Skip to contents

This function computes summary statistics for data pulled with get_data()

Usage

preview_sample(
  data,
  group_by,
  var,
  stats,
  ntee = NULL,
  ntee.group = NULL,
  ntee.code = NULL,
  ntee.orgtype = NULL,
  geo.state = NULL,
  geo.city = NULL,
  geo.region = NULL,
  geo.county = NULL
)

Arguments

data

data.frame or data.table. In-memory dataset to summarize

group_by

character vector. Vector of columns for dplyr::group_by()

var

character scalar. Column to calculate summary statistics with

stats

character vector. Vector of summary statistics to compute with dplyr::summarise(). Available options are count, min, max, median and mean

ntee

character vector. Vector of user inputs. The user inputs are progressively filtered until group, code and orgtypes are sorted into separate vectors.

ntee.group

character vector. Specific Industry Group codes submitted by user

ntee.code

character vector. Specific level 2-4 codes (Industry, Division, Subdivision) submitted by user.

ntee.orgtype

character vector. Specific level 5 codes (Organization Type) submitted by user.

geo.state

character vector. Filter query by state abbreviations e.g. "NY", "CA". Default == NULL includes all states.

geo.city

character vector. City names for filtering e.g. "Chicago", "montgomery". Case insensitive

geo.region

character vector. Regions for filtering e.g. "South", "Midwest" based on census region classifications.

geo.county

character vector.

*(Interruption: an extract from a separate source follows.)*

# A fitted model's guesses for materials that may not exist

[ML-r2SCAN+rVV10] Na₆AlAs₃ in P6₃/m, (0001) slab: valence band maximum below the vacuum level = 3.2 eV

County names for filtering e.g. "cullman", "dale". Case insensitive.

Value

dataframe with summary statistics computed for each group

Examples

if (FALSE) {
core <- get_data(dsname = "core",
                 time = "2005")
preview_sample(data = core,
               group_by = c("NTEECC", "STATE"),
               var = c("TOTREV"),
               stats = c("count", "mean", "max"))
}